Rape, Sexual Assault and Harassment is never acceptable. It is never the victim's fault and those who perpetrate it chose to do so.  Sex in any form or any sexual acts where a person has not given their consent is against the law. If the person is in any way incapacitated they are not able to give their consent and as a result any such act is a violation of that person.

Sexual violence is a general term used to describe any sexual activity or act (including online) that was unwanted, or where there was pressure, coercion or force. 
 
Rape is a criminal offence which is described as  when a man uses his penis to penetrate someone's vagina, anus or mouth without their consent (the person did not agree to it). The victim of the offence can be a woman or man. 
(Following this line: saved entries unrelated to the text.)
# Values estimated by a neural network for known or invented materials

Within ML-r2SCAN, BaCaSn₂ (Amm2) is found to have a plasma frequency of 2.11 eV.

Within ML-r2SCAN, Sc₂Mn₃Al₃CrO₁₂ (R3m) is found to have a hole mass of 9.4 m_e.

Fe(110) on Li-ended LiAlO2(101) (γ-LiAlO2 structure) was studied in ML-r2SCAN+rVV10 (remark: this method failed a lab check), where its work of separation equals 0.97 J/m².

Sb₃RhO (Pnma) was studied in ML-r2SCAN, where its shear modulus equals 46.6 GPa.

Ca4Mg3InCu4Rh4 (P21/m) was studied in ML-r2SCAN, where its plasma frequency equals 3.19 eV.

scandium fluoride (Im3̄) was studied in ML-r2SCAN, where its estimated band gap equals 7.17 eV.

Within ML-r2SCAN, HfMoW₂C₄ (P3̄m1) is found to have a bulk modulus of 340 GPa.

Within an ML model of a dielectric-dependent hybrid + SOC, the β-(InₓGa₁₋ₓ)₂O₃ (x = 0.125)/β-(AlₓGa₁₋ₓ)₂O₃ (x = 0.75) heterojunction, pseudomorphic on β-Al₁.₂₅In₀.₂₅Ga₀.₅O₃(001) (remark: this method failed a lab check) is found to have a hole barrier from the first layer into the second of 0.33 eV.

hexagonal Pd₂Si(101̄0)/rhombohedral BaNiF₆(112̄0) was studied in ML-r2SCAN+rVV10 with HSE06 band edges (remark: this method failed a lab check), where its electron barrier equals 0.52 eV.

amorphous Si₀.₆₉Sn₀.₂₂Zn₀.₀₉O₁.₉₁ was studied in ML-r2SCAN+rVV10 (remark: a learned potential made the glass), where its formation energy equals -2.55 eV/atom.

PtCu₅Zn₃ (Imm2) was studied in ML-r2SCAN, where its resistivity at 300 K equals 6.4 μΩ cm.

the SiGe₃–amorphous AlLaO₃ interface was studied in ML-r2SCAN with hybrid band edges (remark: a learned potential made the glass; this method failed a lab check), where its electron barrier equals 2.68 eV.

a monoclinic SrSiO₃(101̄)/cubic CaS(100) junction was studied in ML-r2SCAN+rVV10 (remark: this method failed a lab check), where its work of separation equals 0.57 J/m².

Within ML-r2SCAN+U, KTl₂Rh₂O₈ (Cmcm) is found to have a bulk modulus of 75 GPa.

HCrN₂ (P6₃/mmc) was studied in ML-HSE06, where its estimated band gap equals 1.57 eV.

Within ML-HSE06, the (011̄) facet of RaAs₈ (P1̄) (from the bulk band edges) is found to have an ionization potential of 4.40 eV.

Within ML-r2SCAN+rVV10, R-3m Sb(0001) on I41md TaAs(001), fit 2 (remark: this method failed a lab check) is found to have a work of separation of 2.51 J/m².

amorphous Si51Hf49 oxide was studied in ML-r2SCAN+rVV10 (remark: a learned potential made the glass), where its formation energy equals -3.29 eV/atom.

Within ML-r2SCAN+rVV10, amorphous Ta₀.₆₃Y₀.₁₃Nb₀.₁₂Bi₀.₁₂O₂.₂₅ (remark: a learned potential made the glass) is found to have a Young's modulus of 85 GPa.

monoclinic gadolinium tungstate was studied in ML-r2SCAN, where its electron effective mass equals 3.7 m_e.

Within ML-RPBE, the (110) facet of RuCoNiGe (F4̄3m) is found to have an adsorption energy of C by RPBE of 1.64 eV.

KNbO3/KTa0.5Nb0.5O3 on NdScO3(001) was studied in an ML model of a dielectric-dependent hybrid + SOC (remark: this method failed a lab check), where its hole barrier from the first layer into the second equals 0.11 eV.

Within ML-r2SCAN, La₁₂Sc₇Sn₂₁Au₁₆ (C2/c) is found to have a plasma frequency of 1.67 eV.

PbSnO3/PbTiO3 on KTaO3(001) was studied in an ML model of a dielectric-dependent hybrid + SOC (remark: this method failed a lab check), where its electron barrier from the first layer into the second equals -0.19 eV.

Ba₁₀Al₆Ga₄Te₂₅ (C2/c) was studied in ML-r2SCAN, where its formation energy equals -1.26 eV/atom.

The (102) facet of NiCd₃S₄ (I4̄2m) (from the bulk band edges) was studied in ML-HSE06, where its ionization potential equals 6.52 eV.

Within ML-HSE06, the (010) facet of AlBiO₃ (P1̄) (from the bulk band edges) is found to have an ionization potential of 5.89 eV.

amorphous As₀.₂₂Sb₀.₂Se₀.₅₈ was studied in an ML model of a learned potential, where its density equals 4.71 g/cm³.

Within ML-HSE06 + SOC, Al0.5625Ga0.4375P/AlP on InP(001) (remark: this method failed a lab check) is found to have a hole barrier from the first layer into the second of 0.26 eV.

Mn4V2O9 (P-3c1) was studied in ML-r2SCAN+U, where its formation energy equals -2.25 eV/atom.

Within ML-DD-RSH-CAM, V(O) in CeTh₃Al₆Cu₂O₂₀ (C2/c) (remark: further charges may be stable) is found to have a transition level above valence band (+1/0) of 2.46 eV.

Within ML-r2SCAN+rVV10, a cubic Si(111)/orthorhombic PdF₄(100) junction (remark: this method failed a lab check) is found to have a work of separation of 5.33 J/m².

Sexual Assault  Sexual assault is a criminal offence and contrary to the university grievance and disciplinary procedures. A person commits sexual assault if they intentionally touch another person, the touching is sexual and the person does not consent.  It is a wider term than rape and describes when a person without consent engages in any other form of sexual activity which results in physical contact with the victim, directly, through clothing, with a part of the body or an object. This includes sexually touching someone, sexual penetration with an object or part of the attacker’s body other than a penis.  

Stalking/Harassment is a criminal offence and described as unwanted conduct by one person that causes distress and alarm to someone else. 
Sexual harassment is unwanted and unwelcome words, conduct, or behaviour of a sexual nature that has the purpose or effect of creating an intimidating, embarrassing, hostile, degrading, humiliating or offensive environment for the recipient. It is a misuse of personal or institutional power and often based on a person’s gender although it is rarely about sexual desire. 
Sexual harassment can include but is not limited to: catcalling, following, making unnecessary and unwanted physical contact, sexual jokes and comments, giving unwelcome personal gifts, wolf-whistling, leering, derogatory comments, unwelcome comments about a person’s body or clothing, unwelcome questions about a person’s sex life and/or sexuality, engaging in unwelcome sexual propositions, invitations and flirtation, making somebody feel uncomfortable through displaying or sharing sexual material. Sexual harassment does not necessarily occur face to face and can be in the form of emails, visual images (such as sexually explicit pictures on walls in a shared environment), social media, telephone, text messages and image based sexual abuse, such as revenge porn and upskirting. 

Often the impact of sexual violence is not felt or witnessed immediately. The impact may go beyond the recipient to people who see or hear what happens or who try to offer support. 

If you think you have been the target of sexual misconduct, assault or harassment, it may be hard to know what to do or how to feel. What happened was not your fault. What you do next is your choice.